__TEXT UNDER STUDY__.
<<<<
Once we’ve found and loaded all of the CLRs we want, we need to start them. But before we do, we need to set our options. If you were to call IUnmanagedHost::Start() without setting any of the additional interfaces you will get a standard CLR to execute your .NET code in.

That is good. But we need to customize our CLR a bit so we can spin up new application domains when a query is started and unload them when it is finished. This functionality is not implemented in these examples but will be in later posts.

In the example below you can see that we are looping through the m_CLRRuntimeMap that was populated in the Initialization step above. This allows us to set our main CClrHost object as the implementation of IHostControl. We also set our AppDomainManager type with the two strings provided.

Once we’re done we call ICLRRuntimeHost::Start(). This kicks off a new application domain and calls the AppDomainManager::InitializeNewDomain() method. This sets the flag RegisterWithHost. This flag tells the AppDomain to call into the IHostManager::SetAppDomainManager() method.

Inside of the IHostManager::SetAppDomainManager() we are given the AppDomain integer Id as well as a pointer to the AppDomain Manager. We check to see if it implements our IManagedHost interface. If it does we call a method we created called IManagedHost::GetCLR() this returns a text representation of the current version. This is used to add to the AppDomainManager std::map; this std::map holds the DEFAULT AppDomains.

After this method returns we have officially started our CLR.

NOTE As before, this code will run for BOTH v2.0 and v4.0. It would also run for any OTHER CLRs that are allowed to be loaded side by side.

const wchar_t *CClrHost::AppDomainManagerAssembly 
  = L"mysql_managed_interface, Version=1.0.0.0, PublicKeyToken=71c4a5d4270bd29c";
const wchar_t *CClrHost::AppDomainManagerType 
  = L"mysql_managed_interface.MySQLHostManager";

STDMETHODIMP CClrHost::raw_Start()
{
  // we should have bound to the runtime, but not yet started it upon entry
  if (!m_started)
  {
    _ASSERTE(!m_started);
    for (auto &x : m_CLRRuntimeMap)
    {
      ICLRRuntimeHost *m_pClr = x.second;
      // get the CLR control object
      HRESULT hrClrControl = m_pClr->GetCLRControl(&m_pClrControl);
      if (FAILED(hrClrControl))
        return hrClrControl;

      // set ourselves up as the host control
      HRESULT hrHostControl = 
      m_pClr->SetHostControl(static_cast<IHostControl *>(this));

      // setup the AppDomainManager
      HRESULT hrSetAdm = 
      m_pClrControl->SetAppDomainManagerType(
        AppDomainManagerAssembly, 
        AppDomainManagerType);

      if (FAILED(hrSetAdm))
        return hrSetAdm;

      // finally, start the runtime
      HRESULT hrStart = m_pClr->Start();
      if (FAILED(hrStart))
        return hrStart;
    }

    // mark as started
    m_started = true;
  }
  return S_OK;
}

 public override void InitializeNewDomain(AppDomainSetup appDomainInfo)
{
  // let the unmanaged host know about us
  InitializationFlags = AppDomainManagerInitializationOptions.RegisterWithHost;
  return;
}

STDMETHODIMP CClrHost::SetAppDomainManager(DWORD dwAppDomainId, 
  __in IUnknown *pUnkAppDomainManager)
>>>>
__TASK REQUIREMENTS__. In the CLR hosting text, what method does the RegisterWithHost flag tell the AppDomain to call into?

__DATASET CONTENT__.
<<<<
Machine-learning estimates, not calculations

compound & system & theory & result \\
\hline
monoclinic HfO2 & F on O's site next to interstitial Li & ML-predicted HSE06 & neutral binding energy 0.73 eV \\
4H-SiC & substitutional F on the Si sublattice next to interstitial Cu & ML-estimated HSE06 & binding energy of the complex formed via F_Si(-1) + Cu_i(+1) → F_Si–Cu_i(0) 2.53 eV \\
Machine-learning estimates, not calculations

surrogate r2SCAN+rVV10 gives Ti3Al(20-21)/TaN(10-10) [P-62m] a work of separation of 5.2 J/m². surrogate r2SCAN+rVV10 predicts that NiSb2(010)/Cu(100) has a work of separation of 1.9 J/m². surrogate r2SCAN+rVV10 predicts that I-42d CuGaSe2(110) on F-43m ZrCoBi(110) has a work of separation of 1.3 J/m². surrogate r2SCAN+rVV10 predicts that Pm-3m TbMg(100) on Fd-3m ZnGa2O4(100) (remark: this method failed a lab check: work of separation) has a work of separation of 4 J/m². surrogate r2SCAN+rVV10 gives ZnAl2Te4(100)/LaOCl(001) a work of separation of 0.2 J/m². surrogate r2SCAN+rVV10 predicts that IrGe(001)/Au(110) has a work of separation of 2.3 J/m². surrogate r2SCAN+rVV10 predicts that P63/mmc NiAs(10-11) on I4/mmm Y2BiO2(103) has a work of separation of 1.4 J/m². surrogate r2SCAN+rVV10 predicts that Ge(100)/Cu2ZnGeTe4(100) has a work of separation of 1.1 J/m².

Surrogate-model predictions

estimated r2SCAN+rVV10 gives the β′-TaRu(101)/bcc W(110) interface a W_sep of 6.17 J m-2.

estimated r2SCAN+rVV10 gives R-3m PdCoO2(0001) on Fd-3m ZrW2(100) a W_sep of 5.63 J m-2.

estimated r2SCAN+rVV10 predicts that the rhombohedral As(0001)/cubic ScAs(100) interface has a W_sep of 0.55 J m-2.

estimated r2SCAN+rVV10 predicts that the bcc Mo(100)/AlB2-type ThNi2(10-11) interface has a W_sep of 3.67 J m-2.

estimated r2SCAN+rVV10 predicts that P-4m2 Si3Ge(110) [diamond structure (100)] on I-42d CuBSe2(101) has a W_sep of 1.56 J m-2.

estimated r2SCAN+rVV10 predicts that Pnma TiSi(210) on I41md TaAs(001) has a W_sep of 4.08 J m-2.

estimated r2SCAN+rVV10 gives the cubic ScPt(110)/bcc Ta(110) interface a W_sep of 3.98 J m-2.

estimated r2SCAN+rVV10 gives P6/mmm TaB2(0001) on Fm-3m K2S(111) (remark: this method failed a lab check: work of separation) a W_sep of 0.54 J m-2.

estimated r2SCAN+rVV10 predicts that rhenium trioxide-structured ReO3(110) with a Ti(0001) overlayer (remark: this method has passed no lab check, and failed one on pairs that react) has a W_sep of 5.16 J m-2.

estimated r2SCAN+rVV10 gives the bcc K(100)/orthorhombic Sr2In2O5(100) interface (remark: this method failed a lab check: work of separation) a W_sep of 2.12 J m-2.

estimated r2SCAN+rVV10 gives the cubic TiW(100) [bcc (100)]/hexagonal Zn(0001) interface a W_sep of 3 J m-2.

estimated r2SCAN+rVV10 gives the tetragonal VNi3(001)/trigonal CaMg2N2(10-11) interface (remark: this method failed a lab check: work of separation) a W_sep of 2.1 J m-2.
>>>>
<<<<
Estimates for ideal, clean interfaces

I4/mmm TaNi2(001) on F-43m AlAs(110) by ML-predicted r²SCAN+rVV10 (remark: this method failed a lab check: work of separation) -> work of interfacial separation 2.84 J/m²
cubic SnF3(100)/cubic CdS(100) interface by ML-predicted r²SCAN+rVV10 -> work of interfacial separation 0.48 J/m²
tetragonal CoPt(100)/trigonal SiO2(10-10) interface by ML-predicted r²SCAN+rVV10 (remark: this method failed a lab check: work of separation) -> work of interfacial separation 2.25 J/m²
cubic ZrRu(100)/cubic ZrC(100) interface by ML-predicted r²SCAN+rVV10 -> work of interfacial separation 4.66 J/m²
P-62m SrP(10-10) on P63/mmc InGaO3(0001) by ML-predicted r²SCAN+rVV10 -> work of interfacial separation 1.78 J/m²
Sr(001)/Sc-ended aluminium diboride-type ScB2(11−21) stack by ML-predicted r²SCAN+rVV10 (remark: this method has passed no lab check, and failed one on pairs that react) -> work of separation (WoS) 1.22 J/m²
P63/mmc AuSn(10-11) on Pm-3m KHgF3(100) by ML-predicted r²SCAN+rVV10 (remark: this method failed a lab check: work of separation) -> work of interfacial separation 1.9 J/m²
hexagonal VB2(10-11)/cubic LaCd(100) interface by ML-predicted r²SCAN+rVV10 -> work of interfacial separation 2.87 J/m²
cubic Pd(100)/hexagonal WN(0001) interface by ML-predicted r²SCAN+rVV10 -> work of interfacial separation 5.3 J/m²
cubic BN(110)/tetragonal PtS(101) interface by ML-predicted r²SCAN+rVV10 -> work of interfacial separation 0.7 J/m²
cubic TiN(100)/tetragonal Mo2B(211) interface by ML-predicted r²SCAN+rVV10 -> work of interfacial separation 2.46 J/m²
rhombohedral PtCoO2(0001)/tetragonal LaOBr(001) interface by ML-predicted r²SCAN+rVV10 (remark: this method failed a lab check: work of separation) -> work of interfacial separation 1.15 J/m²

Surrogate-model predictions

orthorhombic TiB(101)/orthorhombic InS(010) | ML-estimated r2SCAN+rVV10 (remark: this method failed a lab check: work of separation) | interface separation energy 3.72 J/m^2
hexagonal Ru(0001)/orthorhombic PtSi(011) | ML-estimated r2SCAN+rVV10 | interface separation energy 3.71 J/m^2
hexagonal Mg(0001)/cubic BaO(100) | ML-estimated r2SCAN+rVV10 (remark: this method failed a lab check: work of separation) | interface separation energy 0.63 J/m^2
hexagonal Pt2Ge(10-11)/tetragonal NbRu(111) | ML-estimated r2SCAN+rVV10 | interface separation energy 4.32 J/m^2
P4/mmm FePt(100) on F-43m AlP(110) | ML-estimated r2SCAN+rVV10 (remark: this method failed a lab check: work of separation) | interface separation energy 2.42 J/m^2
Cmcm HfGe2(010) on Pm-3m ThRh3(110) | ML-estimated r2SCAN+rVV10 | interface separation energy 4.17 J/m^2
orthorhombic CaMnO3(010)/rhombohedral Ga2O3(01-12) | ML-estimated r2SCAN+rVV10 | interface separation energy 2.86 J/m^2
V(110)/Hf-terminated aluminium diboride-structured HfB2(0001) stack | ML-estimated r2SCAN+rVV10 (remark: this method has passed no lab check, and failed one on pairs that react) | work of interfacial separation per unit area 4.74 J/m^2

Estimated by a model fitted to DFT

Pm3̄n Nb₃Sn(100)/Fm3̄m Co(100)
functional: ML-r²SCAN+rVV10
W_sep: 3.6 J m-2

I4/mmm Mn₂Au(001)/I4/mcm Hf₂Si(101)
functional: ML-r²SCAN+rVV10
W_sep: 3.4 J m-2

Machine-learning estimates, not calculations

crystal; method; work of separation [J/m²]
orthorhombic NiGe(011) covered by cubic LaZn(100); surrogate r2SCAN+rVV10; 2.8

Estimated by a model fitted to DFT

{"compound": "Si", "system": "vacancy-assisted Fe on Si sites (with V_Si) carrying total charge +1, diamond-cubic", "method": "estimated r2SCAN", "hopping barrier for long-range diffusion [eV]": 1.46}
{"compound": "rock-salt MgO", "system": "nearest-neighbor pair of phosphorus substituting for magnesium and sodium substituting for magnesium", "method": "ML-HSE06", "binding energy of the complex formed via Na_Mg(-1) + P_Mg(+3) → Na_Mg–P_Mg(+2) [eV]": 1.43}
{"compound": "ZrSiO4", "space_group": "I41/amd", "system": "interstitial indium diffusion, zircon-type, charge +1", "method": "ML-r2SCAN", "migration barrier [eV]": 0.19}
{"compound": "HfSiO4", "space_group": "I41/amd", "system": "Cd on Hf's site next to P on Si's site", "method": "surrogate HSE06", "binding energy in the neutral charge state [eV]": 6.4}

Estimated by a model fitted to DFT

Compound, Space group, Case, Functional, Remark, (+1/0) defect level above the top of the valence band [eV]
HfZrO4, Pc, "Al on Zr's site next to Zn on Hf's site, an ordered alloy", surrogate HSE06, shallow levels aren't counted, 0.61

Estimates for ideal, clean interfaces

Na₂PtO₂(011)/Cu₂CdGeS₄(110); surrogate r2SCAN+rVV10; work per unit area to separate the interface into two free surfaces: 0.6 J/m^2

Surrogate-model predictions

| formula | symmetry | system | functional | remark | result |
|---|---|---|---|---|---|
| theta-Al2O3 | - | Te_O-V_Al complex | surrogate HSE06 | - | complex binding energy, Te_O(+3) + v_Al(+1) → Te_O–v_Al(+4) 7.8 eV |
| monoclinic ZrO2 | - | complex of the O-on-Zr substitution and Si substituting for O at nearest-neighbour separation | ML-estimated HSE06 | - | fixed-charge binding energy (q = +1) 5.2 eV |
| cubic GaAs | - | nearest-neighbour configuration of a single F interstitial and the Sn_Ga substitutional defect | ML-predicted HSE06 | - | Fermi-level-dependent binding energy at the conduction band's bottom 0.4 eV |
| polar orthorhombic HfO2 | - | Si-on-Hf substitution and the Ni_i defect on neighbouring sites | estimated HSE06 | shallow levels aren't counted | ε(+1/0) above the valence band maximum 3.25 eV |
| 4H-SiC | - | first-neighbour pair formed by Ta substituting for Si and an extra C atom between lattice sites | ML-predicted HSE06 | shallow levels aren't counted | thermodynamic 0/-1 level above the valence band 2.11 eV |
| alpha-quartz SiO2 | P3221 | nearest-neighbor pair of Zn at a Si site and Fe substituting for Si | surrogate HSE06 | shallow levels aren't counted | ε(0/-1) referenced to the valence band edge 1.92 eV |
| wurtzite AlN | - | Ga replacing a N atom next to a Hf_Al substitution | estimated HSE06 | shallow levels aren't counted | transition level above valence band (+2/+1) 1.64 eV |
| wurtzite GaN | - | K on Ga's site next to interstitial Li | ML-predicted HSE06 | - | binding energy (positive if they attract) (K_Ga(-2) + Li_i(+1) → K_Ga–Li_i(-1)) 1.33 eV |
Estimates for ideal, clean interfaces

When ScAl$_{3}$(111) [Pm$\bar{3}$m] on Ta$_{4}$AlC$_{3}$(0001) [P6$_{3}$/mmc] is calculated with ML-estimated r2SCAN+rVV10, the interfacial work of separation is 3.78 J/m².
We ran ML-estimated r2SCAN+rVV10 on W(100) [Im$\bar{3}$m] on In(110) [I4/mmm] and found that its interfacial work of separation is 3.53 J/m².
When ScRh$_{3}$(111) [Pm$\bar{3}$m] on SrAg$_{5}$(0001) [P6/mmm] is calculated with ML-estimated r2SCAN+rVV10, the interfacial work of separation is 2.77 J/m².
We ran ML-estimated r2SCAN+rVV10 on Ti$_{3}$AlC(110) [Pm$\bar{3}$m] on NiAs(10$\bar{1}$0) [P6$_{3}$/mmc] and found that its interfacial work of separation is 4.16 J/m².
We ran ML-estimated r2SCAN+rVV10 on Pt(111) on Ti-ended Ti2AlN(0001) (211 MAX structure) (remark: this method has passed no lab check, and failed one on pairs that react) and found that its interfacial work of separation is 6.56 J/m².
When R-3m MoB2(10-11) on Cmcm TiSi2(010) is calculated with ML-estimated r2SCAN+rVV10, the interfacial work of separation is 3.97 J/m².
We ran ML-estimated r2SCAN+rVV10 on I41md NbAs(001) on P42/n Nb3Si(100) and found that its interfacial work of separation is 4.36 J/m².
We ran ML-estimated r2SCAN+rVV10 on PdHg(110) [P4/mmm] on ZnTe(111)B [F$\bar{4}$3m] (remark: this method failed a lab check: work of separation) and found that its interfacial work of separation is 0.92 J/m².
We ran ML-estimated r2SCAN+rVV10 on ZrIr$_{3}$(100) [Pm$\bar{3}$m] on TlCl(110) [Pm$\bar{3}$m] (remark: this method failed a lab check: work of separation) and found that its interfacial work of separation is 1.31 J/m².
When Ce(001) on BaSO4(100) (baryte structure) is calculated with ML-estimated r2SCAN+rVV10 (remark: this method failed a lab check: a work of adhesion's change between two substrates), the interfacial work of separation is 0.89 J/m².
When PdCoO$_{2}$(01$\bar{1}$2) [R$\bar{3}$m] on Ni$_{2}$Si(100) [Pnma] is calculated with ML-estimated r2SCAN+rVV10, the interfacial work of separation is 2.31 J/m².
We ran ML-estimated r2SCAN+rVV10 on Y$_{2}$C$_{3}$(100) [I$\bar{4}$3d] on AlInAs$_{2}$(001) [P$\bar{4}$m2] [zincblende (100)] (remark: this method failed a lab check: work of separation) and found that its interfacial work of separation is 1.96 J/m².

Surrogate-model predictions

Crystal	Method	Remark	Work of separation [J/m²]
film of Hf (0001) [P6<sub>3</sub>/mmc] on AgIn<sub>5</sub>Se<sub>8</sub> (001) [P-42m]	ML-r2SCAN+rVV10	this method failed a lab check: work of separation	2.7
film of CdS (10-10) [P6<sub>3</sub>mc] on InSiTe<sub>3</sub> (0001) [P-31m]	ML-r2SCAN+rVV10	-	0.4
>>>>
<<<<
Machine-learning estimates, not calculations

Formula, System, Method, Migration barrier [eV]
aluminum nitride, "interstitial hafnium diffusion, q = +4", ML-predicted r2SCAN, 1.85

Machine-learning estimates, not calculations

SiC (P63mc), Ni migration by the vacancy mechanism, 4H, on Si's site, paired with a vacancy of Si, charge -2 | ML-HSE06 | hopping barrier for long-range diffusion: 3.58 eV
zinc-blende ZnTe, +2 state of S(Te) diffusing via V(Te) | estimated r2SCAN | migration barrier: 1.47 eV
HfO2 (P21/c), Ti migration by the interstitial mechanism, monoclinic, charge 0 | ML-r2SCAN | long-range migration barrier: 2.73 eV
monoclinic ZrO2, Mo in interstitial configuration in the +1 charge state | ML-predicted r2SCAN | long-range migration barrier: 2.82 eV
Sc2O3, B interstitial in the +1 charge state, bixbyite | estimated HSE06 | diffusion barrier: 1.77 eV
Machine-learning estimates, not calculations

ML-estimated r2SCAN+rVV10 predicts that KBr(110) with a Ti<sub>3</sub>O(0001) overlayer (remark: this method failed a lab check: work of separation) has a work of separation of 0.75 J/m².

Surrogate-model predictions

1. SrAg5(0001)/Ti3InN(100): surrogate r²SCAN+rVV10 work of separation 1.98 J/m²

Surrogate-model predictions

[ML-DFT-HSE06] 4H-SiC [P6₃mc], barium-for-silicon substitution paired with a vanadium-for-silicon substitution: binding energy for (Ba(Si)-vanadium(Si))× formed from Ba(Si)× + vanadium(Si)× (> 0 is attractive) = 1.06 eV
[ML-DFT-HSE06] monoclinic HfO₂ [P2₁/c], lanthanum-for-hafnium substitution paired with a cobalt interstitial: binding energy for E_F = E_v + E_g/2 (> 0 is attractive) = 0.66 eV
>>>>
__TASK ANSWER__. IHostManager::SetAppDomainManager()